School of Education


Doctor of Philosophy in Education (PhD)


Susan Stanley


open education, open educational resources (OER), open educational practices (OEP), higher education, pedagogy, learner-centered




The purpose of this hermeneutic phenomenological study was to describe the lived experience of creator-practitioners of open educational resources (OER) and open educational practices (OEP) in United States (U.S.) higher education institutions. The theory guiding this study is Vygotsky and Bruner’s constructivist theories, as they describe both the cognitive and social aspects of content creation. Eleven current instructors from colleges and universities across the U.S. participated in this study. These participants had used OER for at least one academic term, were current instructors at their institution, created their own OER, and engaged in OEP in at least one of their courses.
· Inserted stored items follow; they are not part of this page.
Relaxed structures: MoRhP

One point defect at a time was put into MoRhP: Rh vacancy; P-on-Rh antisite. The perfect cell has 24 atoms. Its lattice was held, and the atoms relaxed.

MoRhP (Pnma), relaxed in r2SCAN:
{"group": "Pnma", "cell": {"a": 5.948, "b": 3.918, "c": 6.978}, "sites": [["Mo", "4c", 0.0333, 0.25, 0.1637], ["P", "4c", 0.2489, 0.25, 0.8851], ["Rh", "4c", 0.1373, 0.25, 0.5725]]}

MoRhP (Pnma), relaxed in PBEsol:
{"group": "Pnma", "cell": {"a": 5.895, "b": 3.895, "c": 6.966}, "sites": [["Mo", "4c", 0.0317, 0.25, 0.1662], ["P", "4c", 0.2479, 0.25, 0.8853], ["Rh", "4c", 0.1383, 0.25, 0.5723]]}

A neutral Rh vacancy in MoRhP (Pnma), 24-atom cell, relaxed in r2SCAN:
23
Lattice="-5.9475 3.9182 0 5.9475 3.9182 0 0 -3.9182 -6.9779" pbc="T T T"
Rh 3.748 0.98 -6.479
P -4.397 0.98 -6.197
P 1.433 0.98 -6.204
Mo -0.238 -0.974 -5.779
Mo -0.238 2.933 -5.779
Mo -3.084 2.901 -4.655
Mo 2.863 2.977 -4.655
P -1.55 0.98 -4.439
P 4.497 0.98 -4.311
Rh 0.797 0.98 -4.007
Rh 0.863 4.898 -3.999
Rh -0.786 -0.981 -2.968
Rh -0.786 2.94 -2.968
P 1.532 2.926 -2.694
P -4.416 2.951 -2.694
Mo -2.725 0.98 -2.346
Mo 3.23 0.98 -2.343
Mo 0.094 4.898 -1.177
Mo 0.126 0.98 -1.116
P 4.419 2.826 -0.756
P -1.528 3.051 -0.756
Rh 2.124 2.913 -0.471
Rh -3.824 2.964 -0.471

A neutral Rh vacancy in MoRhP (Pnma), 24-atom cell, relaxed in PBEsol:
23
Lattice="-5.8949 3.8952 0 5.8949 3.8952 0 0 -3.8952 -6.9662" pbc="T T T"
Rh 3.728 0.974 -6.472
P -4.333 0.974 -6.179
P 1.425 0.974 -6.185
Mo -0.221 -0.966 -5.759
Mo -0.221 2.913 -5.759
Mo -3.067 2.889 -4.662
Mo 2.828 2.954 -4.662
P -1.54 0.974 -4.461
P 4.451 0.974 -4.302
Rh 0.793 0.974 -3.988
Rh 0.857 4.869 -3.989
Rh -0.792 -0.972 -2.964
Rh -0.792 2.92 -2.964
P -4.38 2.934 -2.686
P 1.515 2.909 -2.686
Mo -2.715 0.974 -2.338
Mo 3.185 0.974 -2.322
Mo 0.101 4.869 -1.183
Mo 0.132 0.974 -1.124
P 4.384 2.808 -0.753
P -1.51 3.035 -0.753
Rh -3.794 2.942 -0.47
Rh 2.101 2.901 -0.47

A neutral P-on-Rh antisite in MoRhP (Pnma), 24-atom cell, relaxed in r2SCAN:
24
Lattice="-5.9475 3.9182 0 5.9475 3.9182 0 0 -3.9182 -6.9779" pbc="T T T"
P -1.728 0.98 -6.58
Rh 3.733 0.98 -6.379
P 1.47 0.98 -6.198
P -4.503 0.98 -6.15
Mo -0.317 -0.936 -5.952
Mo -0.317 2.895 -5.952
Mo -3.046 2.642 -4.75
Mo 2.901 3.235 -4.75
P 4.391 0.98 -4.197
P -1.439 0.98 -4.062
Rh 0.914 0.98 -4.022
Rh 0.774 4.898 -3.993
Rh -0.812 -0.992 -3.005
Rh -0.812 2.951 -3.005
P -4.425 2.944 -2.732
P 1.522 2.933 -2.732
Mo -2.868 0.98 -2.2
Mo -2.686 4.898 -2.039
Mo 0.185 4.898 -1.165
Mo 0.216 0.98 -1.125
P -1.598 2.798 -0.907
P 4.349 3.079 -0.907
Rh -3.9 2.916 -0.468
Rh 2.047 2.961 -0.468

A neutral P-on-Rh antisite in MoRhP (Pnma), 24-atom cell, relaxed in PBEsol:
24
Lattice="-5.8949 3.8952 0 5.8949 3.8952 0 0 -3.8952 -6.9662" pbc="T T T"
P -1.778 0.974 -6.513
Rh 3.717 0.974 -6.402
P -4.457 0.974 -6.151
P 1.457 0.974 -6.188
Mo -0.292 -0.936 -5.902
Mo -0.292 2.884 -5.902
Mo -3.031 2.719 -4.729
Mo 2.864 3.124 -4.729
P 4.347 0.974 -4.215
P -1.442 0.974 -4.086
Rh 0.9 0.974 -4.017
Rh 0.791 4.869 -3.996
Rh -0.805 -0.989 -3.006
Rh -0.805 2.937 -3.006
P -4.382 2.929 -2.715
P 1.513 2.914 -2.715
Mo -2.835 0.974 -2.209
Mo 3.202 0.974 -2.09
Mo 0.148 4.869 -1.151
Mo 0.202 0.974 -1.147
P -1.552 2.796 -0.895
P 4.343 3.047 -0.895
Rh -3.854 2.906 -0.468
Rh 2.041 2.937 -0.468

Relaxed structures: Ni2Si

In Ni2Si, one Ni atom in 16 (site 1 of 2) was replaced by Cu or Pt. All runs used one cell of 24 atoms, in which the atoms and the lattice relaxed.

Cu substituting for Ni (site 1 of 2) in Ni2Si (Pnma), 1 in 16, relaxed in r2SCAN (VASP):
24
Lattice="-4.9228 3.7265 -0.0024 4.9228 3.7265 0.0024 -0.0034 -3.7265 -7.0163" pbc="T T T"
Ni -1.607 0.932 -6.626
Ni 3.32 0.932 -6.584
Si -3.879 0.932 -6.205
Si 1.033 0.932 -6.23
Ni -0.198 -0.938 -5.557
Ni -0.198 2.801 -5.557
Ni 2.258 -0.91 -4.953
Ni 2.258 2.774 -4.953
Si -1.449 0.932 -4.367
Si 3.523 0.932 -4.296
Ni 0.797 0.932 -3.947
Ni 0.89 4.658 -3.913
Ni -0.891 -0.911 -3.087
Ni -0.891 2.774 -3.087
Si -3.542 2.836 -2.723
Si 1.381 2.754 -2.721
Ni 2.659 0.932 -2.075
Cu -2.259 0.932 -1.987
Ni 0.211 4.658 -1.478
Ni 0.199 0.932 -1.439
Si -0.992 2.813 -0.778
Si 3.931 2.777 -0.776
Ni -3.297 2.804 -0.427
Ni 1.626 2.786 -0.425

Cu substituting for Ni (site 1 of 2) in Ni2Si (Pnma), 1 in 16, relaxed in PBEsol (VASP):
24
Lattice="-4.9025 3.7287 -0.0019 4.9025 3.7287 0.0019 -0.0027 -3.7287 -7.0151" pbc="T T T"
Ni -1.598 0.932 -6.621
Ni 3.315 0.932 -6.582
Si -3.876 0.932 -6.213
Si 1.022 0.932 -6.235
Ni -0.196 -0.936 -5.544
Ni -0.196 2.8 -5.544
Ni 2.25 -0.913 -4.965
Ni 2.25 2.778 -4.965
Si -1.448 0.932 -4.358
Si 3.495 0.932 -4.288
Ni 0.803 0.932 -3.948
Ni 0.889 4.661 -3.916
Ni -0.892 -0.912 -3.084
Ni -0.892 2.777 -3.084
Si -3.515 2.836 -2.73
Si 1.387 2.757 -2.728
Ni 2.648 0.932 -2.06
Cu -2.25 0.932 -1.978
Ni 0.197 0.932 -1.453
Ni 0.21 4.661 -1.488
Si -0.98 2.815 -0.771
Si 3.923 2.779 -0.769
Ni -3.289 2.806 -0.428
Ni 1.614 2.788 -0.426

Pt substituting for Ni (site 1 of 2) in Ni2Si (Pnma), 1 in 16, relaxed in r2SCAN (VASP):
24
Lattice="-5.0463 3.719 -0.0155 5.0463 3.719 0.0155 -0.0223 -3.719 -7.0136" pbc="T T T"
Ni -1.732 0.93 -6.602
Ni 3.406 0.93 -6.553
Si -3.994 0.93 -6.209
Si 1.117 0.93 -6.2
Ni -0.211 -0.902 -5.594
Ni -0.211 2.761 -5.594
Ni -2.742 2.752 -4.939
Ni 2.304 2.827 -4.924
Si -1.354 0.93 -4.385
Si 3.538 0.93 -4.3
Ni 0.883 0.93 -3.948
Ni 0.754 4.649 -3.937
Ni -0.851 -0.962 -3.101
Ni -0.851 2.821 -3.101
Si 1.365 2.744 -2.703
Si -3.682 2.834 -2.718
Pt -2.337 0.93 -2.119
Ni 2.711 0.93 -2.065
Ni 0.234 0.93 -1.408
Ni 0.158 4.649 -1.382
Si -1.059 2.809 -0.782
Si 3.987 2.769 -0.766
Ni -3.374 2.797 -0.425
Ni 1.673 2.782 -0.409

Pt substituting for Ni (site 1 of 2) in Ni2Si (Pnma), 1 in 16, relaxed in PBEsol (VASP):
24
Lattice="-4.9963 3.7274 -0.0171 4.9963 3.7274 0.0171 -0.0242 -3.7274 -7.0191" pbc="T T T"
Ni -1.705 0.932 -6.606
Ni 3.38 0.932 -6.551
Si -3.973 0.932 -6.224
Si 1.079 0.932 -6.221
Ni -0.211 -0.907 -5.573
Ni -0.211 2.771 -5.573
Ni -2.717 2.767 -4.967
Ni 2.28 2.825 -4.95
Si -1.376 0.932 -4.375
Si 3.496 0.932 -4.291
Ni 0.873 0.932 -3.958
Ni 0.77 4.659 -3.938
Ni -0.855 -0.962 -3.099
Ni -0.855 2.825 -3.099
Si 1.374 2.747 -2.721
Si -3.622 2.844 -2.738
Pt -2.313 0.932 -2.091
Ni 2.686 0.932 -2.048
Ni 0.234 0.932 -1.432
Ni 0.152 4.659 -1.41
Si -1.03 2.814 -0.769
Si 3.966 2.777 -0.752
Ni -3.354 2.804 -0.43
Ni 1.642 2.787 -0.413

This study followed a hermeneutical phenomenological research design, collecting qualitative data through journal entries, artifact analysis, and semi-structured interviews. The journal entries and semi-structured interviews were analyzed through van Manen’s (2014) data analysis framework and the artifacts were analyzed through Cox and Trotter’s (2017) OER Adoption Pyramid. The three themes that were revealed were the participants’ desires for (a) improvement of the student experience, (b) improvement of the creator-practitioner’s craft, and (c) community and contributions. The findings of this study include the alignment and emphasis of the learner-centered approach that creator-practitioners implement, the paradigm shift of power and control pertaining to the roles of instructors and learners, and the importance of cooperation between creator-practitioners and other stakeholders.